## Work request:
Retype, word for word, each line between the lines holding "Answer: formation energy per atom -0.37" and "A: The theoretical band gap is 0.00 eV.", inclusive, and leave the rest of the data alone.

## Saved data entries:
* * *

crystal, space group, experiment, theory, remark, result
trigonal CaSn2S3, "P-3m1, No. 164", -, DFT-LDA, -, energy of formation -1.10 eV per atom
YRu3Ni2, P6/mmm, -, DFT (PBEsol), -, lattice constant a 5.025 Å; lattice constant c 4.111 Å; density 9.409 g/cm³; mean distance to the nearest neighbour 2.579 Å; mean distance from Ru to its 8 nearest neighbours 2.514 Å
BeCu2SiSe4, Amm2, -, AM05, doubtful: it includes the strain energy of another functional's geometry, energy of formation -0.34 eV per atom
hcp Au, "P63/mmc, No. 194", volume = 17.77 Å³/atom (diffraction), EAM (force field), -, volume 17.0 Å³ per atom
First-principles data

Task: estimate the RS-DDH result for C17H22O5S (space group P1).
Answer: theoretical band gap 6.12 eV

Q: What does DFT-r2SCAN give for BaNiO₂ (space group P3₁21, No. 152) (parallel spins)?
A: The theoretical band gap is 0.77 eV.

Q: What does DFT-PBEsol give for YCuZnGe₂ (space group I4mm, No. 107)?
A: The formation energy per atom is -0.41 eV/atom.

Task: estimate the DFT-PBEsol result for TiNb₂AlC₃ (space group R3m, No. 160).
Answer: formation energy per atom -0.37 eV/atom

Task: estimate the DFT-PBEsol result for Ta₄Ru (space group I4/m, No. 87).
Answer: wavenumber of the lowest-lying optical phonon at the Brillouin zone centre (negative if imaginary) 130.8 cm-1

Q: What does DFT-HSE06 give for Y₉Al₃SO₂ (space group P3̄m1, No. 164) (under uniaxial strain of +1.5% in the [0001] direction, other dimensions fixed)?
A: The theoretical band gap is 0.00 eV.

Task: estimate the PET-OMat-S (machine-learned potential) result for Fe₄Co₃Mn (space group Pmmm, No. 47) (remark: without LO-TO splitting).
Answer: ω_max(Γ) 275 cm-1

Task: estimate the DFT-PBEsol result for CuMn₂Al₃ (space group P4/mmm, No. 123).
Answer: electronic density of states near the Fermi level (within about 0.2 eV) 0.506 states/eV per atom, spin polarization near the Fermi level -24.32 %, max. atomic spin moment ms 2.128 μB, E_MCA (positive: easy axis, negative: easy plane) 0.108 meV per atom, magnetocrystalline anisotropy energy per unit volume (positive values favor an easy axis) 1.355 MJ/m³ and orbital magnetic moment of the most magnetic element 0.029 μB

Q: What does rMGGAC give for K₂MgI₄ (space group Cmmm, No. 65)?
A: The harmonic mean of the directional hole effective masses is 1.037 m_0.

Q: What does LDA (VWN) give for Ag₃P₁₁ (space group Cm, No. 8) (under biaxial strain of +2% in the (100) plane)?
A: The theoretical Eg (direct) is 1.109 eV.

Q: What does DFT-PBEsol give for HfZr₂NbS₈ (space group I4/mmm, No. 139)?
A: The electronic density of states near the Fermi level (within about 0.4 eV) is 0.566 states/eV per atom.

Task: estimate the rev-vdW-DF2 result for ZrV₂SnSe₈ (space group P3̄m1, No. 164) (ferromagnetically ordered).
Answer: formation energy per atom -0.71 eV/atom

Q: What does HSE06+D3(BJ) give for BiAs₇Se₁₂ (space group Pm, No. 6)?
A: The theoretical band gap is 1.15 eV.

Task: estimate the SevenNet-0 (machine-learned potential) result for La₄IrO₇ (space group C2/m, No. 12) (uniaxial [010] strain of -3%).
Answer: elastic strain energy 6.499 meV per atom and uniaxial tensile stress (negative in compression) -4.532 GPa

Task: estimate the DFT-HSE06 result for BaYLiTe₃ (space group P2₁/m, No. 11) (same cell size and shape as BaYLiSe₃).
Answer: theoretical band gap 0.91 eV

Task: estimate the r2SCAN+rVV10 result for LaPd (space group P6₃/mmc, No. 194).
Answer: formation energy per atom -0.74 eV/atom
Experiment gives LaPd (Cmcm) a formation enthalpy of -150 kJ/mol (298 K, high temperature calorimetry).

At the DFT-r2SCAN level, Mn₂Co₄GaSn (R3̄m, no. 166) shows a theoretical energy gap of 0.00 eV.
According to MACE-MPA-0+D3(BJ) (machine-learned potential), In2Ga2SSe3 (P3m1) has an elastic stiffness c44 of 7.87 GPa and a Poisson's ratio νH in the Hill approximation of 0.232.
At the AM05 level, SnSi₇ (Pm, no. 6) (remark: without LO-TO splitting) shows an ω_max(Γ) of 496 cm^-1.
At the DFT-HSE06 level, Ruddlesden–Popper Sr₂FeO₃F shows a net spin moment of 0.71 μ_B/atom.
According to MACE-MPA-0 (machine-learned potential), BaFeCoAs₂ (I4̄m2, no. 119) (biaxially strained by +2.4% in the (100) plane) has an average volume per atom of 20.3 Å^3/atom.
According to DFT-PBEsol, La₅YO₉ (Cm, no. 8) (remark: doubtful) has a directionally averaged hole effective mass (harmonic mean) of 2.275 m_e.
At the HSE06+D3(BJ) level, InGaPSb (P3m1, no. 156) shows a theoretical lowest direct band-gap energy E_dir of 0.675 eV.
According to DFT-PBEsol, BaSrGa₄Te₈ (C2, no. 5) (+0.75% strain applied along the [001] axis) has an elastic strain energy of 0.205 meV atom⁻¹ and a stress along the uniaxial loading direction (positive for tension) of 0.324 GPa.
According to GW (G0W0 from PBEsol), magnesium zirconium trioxide (P4mm, no. 99) has a theoretical energy gap of 3.74 eV.
According to SevenNet-l3i5+D3(BJ) (machine-learned potential), GaNO₄ (I4̄, no. 82) has an arithmetic mean of the Voigt and Reuss shear moduli of 19.25 GPa, a Young's modulus (Voigt–Reuss–Hill average) of 51.32 GPa, an elastic stiffness c11 of 85.15 GPa, an elastic stiffness c12 of 19.04 GPa, an elastic stiffness c13 of 47.14 GPa and an elastic stiffness c33 of 64.65 GPa.
In experiments on CuO (monoclinic, C2/c), the formation enthalpy is -155.2 kJ/mol (298 K). At the DFT-PBEsol level, copper(II) oxide (P4₂/mmc, no. 131) shows a formation energy of -0.65 eV atom⁻¹.
According to MS2, YScAlN3 (C2/m) (remark: doubtful: it includes the strain energy of another functional's geometry) has a formation energy of -1.57 eV atom⁻¹.
According to MACE-MPA-0 (machine-learned potential), Zn₂ZrTiO₆ (R3̄, no. 148) (R3̄ ordered phase, 0% dissimilar pairs) has a configurational energy (R3 ordering taken as zero) of 12.18 meV atom⁻¹.
When SiC (R3m) is measured, the band gap is 2.86 eV (21R, 4.2 K, indirect, exciton gap (exciton binding energy not added)). According to DFT-PBE, 21R-SiC (R3m) has a theoretical energy gap of 1.84 eV.
At the DFT-r2SCAN level, Ni₄HfZrSi₄ (Cmmm, no. 65) shows a density of states N(E) averaged over approximately EF ± 0.2 eV of 0.497 states/eV per atom.
At the DFT-r2SCAN level, SnPb₂SiGe₄ (Amm2, no. 38) (biaxially strained by +1.5% in the (010) plane) shows a d_max from Sn to its first coordination shell of 2.671 Å and a strain perpendicular to the (010) plane of -0.780 %.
rev-vdW-DF2//r²SCAN+rVV10 gives the reaction Hacac → acac* + H* (by O-H scission; Hacac = acetylacetone (enol)) on clean (111) surface of platinum (lateral cell area: 1.07 nm²) (remark: not checked against measurements; its electronic state is in doubt) a reaction energy to the adsorbed products, relative to the separated reactants of -0.58 eV.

Computed values

- AsGaIn≡As• centre near the interface of Al$_2$O$_3$ on As-terminated In$_{0.5}$Ga$_{0.5}$As(001), 1.4 Å into the In0.5Ga0.5As from interface 2, the lower As-terminated (001) face of In0.5Ga0.5As against Al2O3, total charge 0, reaction: among the atoms of As• + HF, a step that breaks As-H and forms As-H: HSE06 (remark: one path at one site in one model; a more direct path may be much lower; the dangling bond's spin starts on another atom; more than one step, with one saddle converged; not checked against measurements) energy of the transition state with respect to the neutral dangling bond plus free HF 0.85 eV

* * *

## Solution to this exercise:
Answer: formation energy per atom -0.37 eV/atom

Task: estimate the DFT-PBEsol result for Ta₄Ru (space group I4/m, No. 87).
Answer: wavenumber of the lowest-lying optical phonon at the Brillouin zone centre (negative if imaginary) 130.8 cm-1

Q: What does DFT-HSE06 give for Y₉Al₃SO₂ (space group P3̄m1, No. 164) (under uniaxial strain of +1.5% in the [0001] direction, other dimensions fixed)?
A: The theoretical band gap is 0.00 eV.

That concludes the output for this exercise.